Reprinted From Der Sportwagen

 

Contrary to the stereotype of Porsche owners as unemployed rich kids, PCA people are a diverse lot. However, such diversity doesn't mean that Porsche owners can't be pigeonholed based on certain pertinent measures. It's fun to do this, since it allows me to simplify my world.

THE WORRIER: Most of us were Worriers to some degree when we got our first P-car. Worriers ask everyone about which weight and brand of oil they should use. They regularly replace the air in their tires because it might be stale. They short-shift at 2500 RPM and won't corner hard because that might place undue strain on the delicate chassis. Worriers are typically cured upon discovering that such uninformed, retentive behavior does more harm than good.

TECHNOS: Every PCAer knows a Techno who can quote entire chapters of  "Porsche: Excellence Was Expected." Technos typically make useful Club pets because they can answer most Porsche-related questions right off the top of their head. If you want to have some devilish fun, ask a Techno a question you know they can't answer -- they'll be up for three days straight trying to figure it out. 

STATUS CONSCIOUS: Status-Conscious owners wear too much gold, park in handicapped zones, have bad traffic manners, and sneer at all times. They rarely attend more than one or two club events.
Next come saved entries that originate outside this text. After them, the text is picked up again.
First-principles data

Crystal & Symmetry & Theory & Remark & Result \\
\hline
SrTiTeO$_{6}$ & P312 & r²SCAN & signs depend on the cell's orientation & piezoelectric constant d14 1.3 pC/N; piezoelectric constant d22 0.2 pC/N \\
langasite-type Ba$_{3}$Zn$_{3}$(TeO$_{6}$)(PO$_{4}$)$_{2}$ & - & r²SCAN & signs depend on the cell's orientation & piezoelectric constant d11 -7.4 pC/N; piezoelectric constant d14 0.9 pC/N \\
Cu$_{2}$MnGeS$_{4}$ & I$\bar{4}$2m & r²SCAN and HSE06 & signs depend on the cell's orientation & piezoelectric constant d14 -3.0 pC/N; piezoelectric constant d36 -3.3 pC/N \\
LaMgFeSnO$_{6}$ & Pc & r²SCAN+U and HSE06 & signs depend on the cell's orientation & piezoelectric constant d31 0.3 pC/N; piezoelectric constant d32 0.7 pC/N; piezoelectric constant d33 -2.5 pC/N; piezoelectric constant d35 -3.7 pC/N \\
calcium monophosphide & P$\bar{6}$m2 & r²SCAN & signs depend on the cell's orientation & piezoelectric constant d22 -4.1 pC/N \\
Gd$_{4}$Al$_{4}$O$_{11}$ & Pm & r²SCAN and PBEsol & signs depend on the cell's orientation & piezoelectric constant d31 -0.6 pC/N; piezoelectric constant d32 0.2 pC/N; piezoelectric constant d33 0.2 pC/N; piezoelectric constant d35 -0.5 pC/N \\
tricalcium disilicate & Ima2 & r²SCAN & signs depend on the cell's orientation & piezoelectric constant d15 -7.7 pC/N; piezoelectric constant d24 -0.6 pC/N; piezoelectric constant d31 -2.0 pC/N; piezoelectric constant d32 1.0 pC/N; piezoelectric constant d33 0.5 pC/N \\
AgCuAl$_{2}$Te$_{4}$ & I$\bar{4}$ & r²SCAN+rVV10 and r²SCAN & signs depend on the cell's orientation & piezoelectric constant d14 -1.5 pC/N; piezoelectric constant d15 0.4 pC/N; piezoelectric constant d31 0.2 pC/N; piezoelectric constant d36 0.5 pC/N \\
ZnSn$_{2}$Se$_{4}$ & C2 & r²SCAN+rVV10 and r²SCAN & signs depend on the cell's orientation & piezoelectric constant d14 -13.7 pC/N; piezoelectric constant d16 -8.1 pC/N; piezoelectric constant d21 10.4 pC/N; piezoelectric constant d22 -25.4 pC/N; piezoelectric constant d23 6.0 pC/N; piezoelectric constant d25 -12.1 pC/N \\
ordered MgSnAs$_{1.5}$P$_{0.5}$ & C2 & r²SCAN+rVV10 and r²SCAN & signs depend on the cell's orientation & piezoelectric constant d14 -1.3 pC/N; piezoelectric constant d16 2.5 pC/N; piezoelectric constant d21 0.9 pC/N; piezoelectric constant d22 0.5 pC/N; piezoelectric constant d23 -1.7 pC/N; piezoelectric constant d25 -1.0 pC/N \\
ordered Cd$_{0.5}$Zn$_{0.5}$SiAs$_{2}$ & I$\bar{4}$ & r²SCAN & signs depend on the cell's orientation & piezoelectric constant d14 0.5 pC/N; piezoelectric constant d15 0.1 pC/N; piezoelectric constant d31 0.0 pC/N; piezoelectric constant d36 -2.9 pC/N \\
CrAsS & P213 & r²SCAN and HSE06 & signs depend on the cell's orientation & piezoelectric constant d14 -2.1 pC/N \\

If you meet one in the parking lot, your conversation might go like this: You: "Hey, nice 993, how do you like it?" SC: "Actually it's not a '93. It's a '97 Porsh Carrera. I like it okaaay, but you have to shift all the time and it rides like a skateboard. I'm trading it for a new Boxer, I know a guy at the dealer." SC types know little about Porsches except what they cost. The car gods created them so the rest of us could get low-mileage used Carreras. 

TRAILER QUEENS: These owners only drive their Porsches on and off the trailer at a concours. Even then, they'll push their car to the show area with little plastic booties over the tires. If a TQ perceives your car as competition, they'll scrutinize your shiny Porsche while wearing a facial expression normally reserved for examining a turd. Certain TQs own truly significant Porsches like a 904 or 959 or 911ST, which they may actually drive...but only on a racetrack.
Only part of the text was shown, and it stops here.